If traditional finding aids are inconsistent,
it is not because they are not encoded, but because they fail to conform to descriptive standards

The ArchProteus encoding methodology, based on this simple observation, offered since August 1996 (the date EAD was announced), built around innovative technology and constantly updated and improved since then, continues to be unique to date. 

In the creation of an encoded finding aid, we separate the description and content structuring phase from the encoding technique. This allows us to focus on the quality of the archival material in all its aspects, without being hindered by any encoding.

Before encoding: describing according to standards

The source material to be converted can be in any format: electronic word processor documents, MARC files, Excel tables, ACCESS databases, or paper (in which case a paper to electronic conversion step – scanning /OCR and/or re-typing – will be performed).

We will concentrate first on the descriptive content of the material:

  • Do all the units in the analytical description or the container list have a title?
  • Are the dates of creation of each unit recorded in a uniform, consistent form?
  • Are the scope and content, the administrative history and the custodial history elements well delineated, or are they mixed together into a single paragraph?

After analyzing the source material, and if the need exists, we will be able to propose to our client an improved version, in which the various information areas are structured according to the adopted descriptive standards (ISAD(G) and ISAAR(CPS), DACS or RAD), with full support for the hierarchical nature of archival descriptions:  any number of levels of description in a finding aid will be properly nested and encoded.

Authority control

If a finding aid contains many proper names, and if many of these names appear repeatedly throughout the document, names authority control may become an essential requirement and a major contributor to the overall quality of the final product. Effective authority control of computerized documents means separation of authority data - the proper names - from the body of the documents, support for normal form and variant forms or synonyms, and recording of a name only once, in a separate authority file.
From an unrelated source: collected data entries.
When GaAl3N3As [P3m1, #156] (ε_biax = -2.4% in the (0001) plane, all other strains zero) is calculated with hybrid DFT (HSE06), the lowest zone-center optical phonon frequency (negative if imaginary) is 46.75 cm⁻¹.
When Ba2CaPbTe4 [P2/m, #10] is calculated with DFT (PBEsol), the lowest zone-center optical phonon frequency (negative if imaginary) is 37.91 cm⁻¹, the average high-frequency dielectric constant is 8.249 and the static refractive index n(0) averaged over directions is 2.872.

Simulation summary

r2SCAN gives a C dangling bond (backed by three Si, a C adatom over a second-layer C) with added H near the interface of SiO2 on the polar faces of 4H-SiC (model 2) (d = 0.4 Å into a-SiO$_2$ from interface 1, 4H-SiC(0001) Si face / a-SiO$_2$) (remark: one site in one model; a lower structure may be missing; the defect moves or rebonds away from this site; the same calculation in HSE06 missed its lab check) a binding energy (positive if bound) relative to interstitial H 7.2 Å into the 4H-SiC (Fermi level at the VBM of 4H-SiC) of 1.81 eV.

DFT results

| Formula | Symmetry | System | Functional | Remark | Result |
|---|---|---|---|---|---|
| MgPd₂Sr | R-3m | (11-20) facet, thickness t = 9.0 Å | BLYP | - | calculated E_g 0.0 eV |
| Al₂GaInN₄ | C2/m | (0 1 0) facet, thickness t = 6.0 Å | HISS | - | calculated E_g 1.2 eV |
| Sr2OTe | P4/nmm | neutral O interstitial, 32-atom cell | HSE | - | largest atomic shift in the host crystal 0.275 Å |
| AlBaFO₄Sr₂ | I4/mcm | - | GGA-PBEsol | - | calculated largest energy gap near the Fermi level 4.535 eV; calculated HOMO-LUMO energy gap ΔE_HL 4.535 eV |
| rhombohedral molybdenum diboride | - | - | r²SCAN | - | density of states within about 0.4 eV of the Fermi energy 0.285 states/eV per atom |
| tetragonal chromium monoboride | I4₁/amd | (1 0 0) facet, thickness t = 5.8 Å | GGA-PBEsol | - | surface energy per unit area 4.5 J m-2 |
| AsRhV | Pnma | (1 0 0) facet, thickness t = 12.1 Å | GGA-PBEsol | doubtful | mean nearest-neighbour distance 2.383 Å; z_max − z_min of the slab's atomic positions 10.24 Å; shortest interatomic contact 2.275 Å |
| AlAsIn₂N₂ | P3m1 | neutral nitrogen vacancy (V_N) (next to 4 In), 24-atom supercell, referenced to the pure elements | r2SCAN+SOC | doubtful: it includes the strain energy of another functional's geometry | energy of formation 1.6 eV |
| Ge₂LuO₈Ta | I-4 | oxygen-site nitrogen (N_O) (site 2 of 2), 1 of 16 replaced | r2SCAN+rVV10 | - | energy of substitution 4.7 eV |
| AuPd | C2/m | neutral interstitial hydrogen atom (Hᵢ), 36-atom supercell | HSE | doubtful: the average over energy may be far from the value at the Fermi level itself, and can even change the other way | density of states within about 0.4 eV of the Fermi energy 0.400 states/eV per atom |
| Ag₅La | F-43m | neutral lanthanum vacancy (V_La), 24-atom supercell | r2SCAN+SOC | - | density of states within about 0.4 eV of the Fermi energy 0.469 states/eV per atom |
| As₃Ga₂In₅Sb₄ | Cm | gallium-site germanium (Ge_Ga) (next to 1 As and 3 Sb), 1 of 6 replaced | LDA | doubtful: it includes the strain energy of another functional's geometry | energy of substitution 0.8 eV |
| CoCu₂Zr | I4/mmm | neutral cobalt on the copper site (Co_Cu), 36-atom supercell, referenced to the pure elements | BEEF-vdW | doubtful: it includes the strain energy of another functional's geometry | energy of formation -0.1 eV |
| Fr4OCl2 | I4/mmm | - | HSE | - | calculated largest energy gap near the Fermi level 1.255 eV; calculated HOMO-LUMO energy gap ΔE_HL 1.255 eV |
| AgBaGe₂Mg | I-4m2 | (1 0 0) facet, thickness t = 4.5 Å | GGA-PBEsol | - | surface energy per unit area 0.9 J m-2 |
| nickel(III) fluoride | R-3 | (11-20) facet, thickness t = 7.2 Å | r²SCAN | - | magnetic moment per atom 0.2 μB/atom |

At ArchProteus, the separation of the description phase from the encoding gives us the additional advantage of being able to implement complete authority control as part of the description process. Our unique tools allow us to extract proper names from the body of finding aids, store them in a separate file with no redundancy, identify and eliminate duplicates, misspellings and inaccuracies and ensure that only the desired form of a name is consistently used throughout the material. In addition, data organized in this way allows for easy creation of XML/EAC-CPF encoded files, if our client so wishes.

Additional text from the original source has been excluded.